(What needs to be done)
Go through the data below and copy each line that includes "neighbor".
Segment Start: Working data
Calculated properties

formula; symmetry; case; functional; remark; result; measured
Cd2SnGeP4; I-4; +3.6% biaxial strain in the (100) plane, other dimensions held; MACE-MPA-0+D3(BJ) (machine-learned potential); -; lowest zone-center optical phonon frequency (negative if imaginary) 56.22 cm-1; -
TiTa₂Nb₃; P4/mmm, tetragonal; -3% uniaxial strain along [110]; r²SCAN; without LO-TO splitting; highest Γ-point phonon frequency 216 cm-1; -
SrZrP2O8; C2/m; -; r²SCAN; -; "density 3.651 g cm⁻³; mean nearest-neighbor separation 1.661 Å; cell parameter a 8.327 Å; lattice constant b 5.339 Å; lattice parameter c 7.553 Å; conventional unit-cell parameter β 92.31 degrees"; -
RhCu₅; Cmmm, orthorhombic; +5.4% shear strain between [100] and [001]; GGA-PBEsol; -; lowest zone-center optical phonon frequency (negative if imaginary) 144.4 cm-1; -
FeGaGe; P4/nmm, tetragonal; -; HISS; -; "DOS near EF (about ±0.4 eV) 0.264 states/eV per atom; largest normal-mode wavenumber at the simulation cell's Brillouin-zone center 340.4 cm-1"; -
ordered In₀.₆Ga₀.₄As; R3m, rhombohedral; +3% biaxial strain in the (0001) plane, other dimensions held; r²SCAN; without LO-TO splitting; highest Γ-point phonon frequency 250 cm-1; unstrained In0.6Ga0.4As (alloy, F-43m): highest zone-centre phonon = 255 cm⁻¹ (far-infrared reflectivity)
V₅Mo₂; I4/mmm, tetragonal; at 2.5 GPa; r²SCAN; -; ΔV/V -1.130 %; -
zinc-blende cadmium selenide; F4̄3m, cubic; -0.8% uniaxial strain along [111]; GGA-PBEsol; -; "lattice thermal conductivity (κxx + κyy + κzz)/3 at 300 K 8.479 W m-1 K-1; lattice thermal conductivity perpendicular to the c axis at 300 K 8.434 W m-1 K-1; c-axis lattice thermal conductivity at 300 K 8.568 W m-1 K-1; mean κ_lat of the monoisotopic crystal at T = 300 K 8.776 W m-1 K-1"; "CdSe (hexagonal, P63mc): thermal conductivity = 6.9 W/(m K) (single crystal, along c, undoped); unstrained CdSe (P63mc): thermal conductivity = 9 W/(m K) (295 K); unstrained CdSe (hexagonal, point group 6mm, P63mc): thermal conductivity = 6.2 W/(m K) (single crystal, in the basal plane, 293 K)"
Fe3PtPd2; Cmmm; -; HSE; doubtful: it relaxed to a cell whose proportions differ from the given one's by over 8%; computed bandgap 0.00 eV; -
ordered Sn₀.₂₅Ge₁.₇₅C; P3m1, trigonal; +1% uniaxial strain along [11-20]; r²SCAN; -; strain averaged over the two transverse directions -0.214 %; -
ordered Ge₀.₂₅Si₀.₇₅; P2/m, monoclinic; -1.5% biaxial strain in the (010) plane; HSE; -; computed bandgap 0.60 eV; -
Cu2ZnSiSe2Te2; Fmm2; -; PET-OMat-S+D3(BJ) (machine-learned potential); without LO-TO splitting; highest Γ-point phonon frequency 373 cm-1; -
beta-selenium dioxide; -; -; evGW@r2SCAN; -; computed bandgap 6.36 eV; -
WTa₂Pt; P4/mmm, tetragonal; -; GGA-PBEsol; without LO-TO splitting; highest Γ-point phonon frequency 190 cm-1; -
Sc₃AuZn₃Si₂; P6̄2m, hexagonal; -; HSE; doubtful: it includes the strain energy of another functional's geometry; formation enthalpy -0.73 eV per atom; -
Rh₂NiCu₄; I4/mmm, tetragonal; -; HSE; doubtful: the cell isn't fully relaxed; formation enthalpy 0.18 eV per atom; -
BaMg2InGa; I4mm; -; HSE; -; V/N 28.1 Å3/atom; -
Tl₄SbBi₃; P4̄3m, cubic; -; TASK; -; computed bandgap 0.00 eV; -
anatase (titanium dioxide); -; -1.6% biaxial strain in the (001) plane; GFN1-xTB (tight binding); -; V/N 10.1 Å3/atom; unstrained TiO2 (I41/amd): volume = 11.37 Å³/atom (298 K, diffraction)
TaNbCN; Pmm2, orthorhombic; -; PBEsol+DMFT; -; "maximum dynamically screened moment of a d shell in the paramagnetic state 0.084 μ_B; largest instantaneous d-shell magnetic moment 1.637 μ_B; effective mass enhancement 1.046"; -
magnesium metasilicate post-perovskite; Cmcm, orthorhombic; -; rev-vdW-DF2; without LO-TO splitting; highest Γ-point phonon frequency 799 cm-1; MgSiO3 (R-3): highest zone-centre phonon = 802 cm⁻¹ (powder, 293 K, Raman spectroscopy)
ZnSn₂C₃N₆; C2/m, monoclinic; at 16 GPa; r²SCAN; doubtful: the gap is so narrow that the bands may be crossed or inverted; computed smallest direct gap 1.068 eV; -
ScAlRh₂; Fm3̄m, cubic; -; GGA-PBEsol; -; computed bandgap 0.00 eV; -
MgHg₂SeTe₂; P3m1, trigonal; -; GGA-PBEsol; -; bulk elastic modulus 42 GPa; -
MoRu₂Cu; I4/mmm, tetragonal; -; LDA; -; formation enthalpy 0.15 eV per atom; -
BeCu₂SnTe₄; I4̄, tetragonal; -2.4% uniaxial strain along [100]; MACE-MPA-0 (machine-learned potential); without LO-TO splitting; highest Γ-point phonon frequency 441 cm-1; -
Pb3HgSTe3; R3m; -; LDA; doubtful: the cell is unstable against strain in DFT; "c11 75.46 GPa; c12 50.47 GPa; c13 44.37 GPa; c33 71.40 GPa; c44 -6.10 GPa"; -
RbIrSe₂; R3̄m, rhombohedral; -; PET-OMat-S+D3(BJ) (machine-learned potential); -; V/N 23.6 Å3/atom; -
Ta₄V₂C₃; P3m1, trigonal; on the lattice of Ta4Nb2C3; r²SCAN; -; "mean nearest-neighbor separation 2.166 Å; mean bond length between the V site and its 3 nearest neighbours 2.109 Å"; -
InGa₂N₂As; P3m1, trigonal; +3.6% biaxial strain in the (10-10) plane; SevenNet-l3i5 (machine-learned potential); -; "strain energy 19.00 meV atom⁻¹; half-trace of the in-plane stress tensor (compression negative) 4.843 GPa"; -
Sr₂LaAgF₈; I4/mmm, tetragonal; on the lattice of Ca2LaAgF8; GGA-PBEsol; -; "lowest zone-center optical phonon frequency (negative if imaginary) 92.79 cm-1; one-third of the trace of the high-frequency dielectric tensor 2.627; directionally averaged long-wavelength refractive index 1.621; extraordinary minus ordinary refractive index 0.000"; -
MgZnSeS; P1, triclinic; -1.2% biaxial strain in the (001) plane; HSE; -; computed smallest direct gap 2.912 eV; -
Segment End: Working data
(Solution below)
SrZrP2O8; C2/m; -; r²SCAN; -; "density 3.651 g cm⁻³; mean nearest-neighbor separation 1.661 Å; cell parameter a 8.327 Å; lattice constant b 5.339 Å; lattice parameter c 7.553 Å; conventional unit-cell parameter β 92.31 degrees"; -
Ta₄V₂C₃; P3m1, trigonal; on the lattice of Ta4Nb2C3; r²SCAN; -; "mean nearest-neighbor separation 2.166 Å; mean bond length between the V site and its 3 nearest neighbours 2.109 Å"; -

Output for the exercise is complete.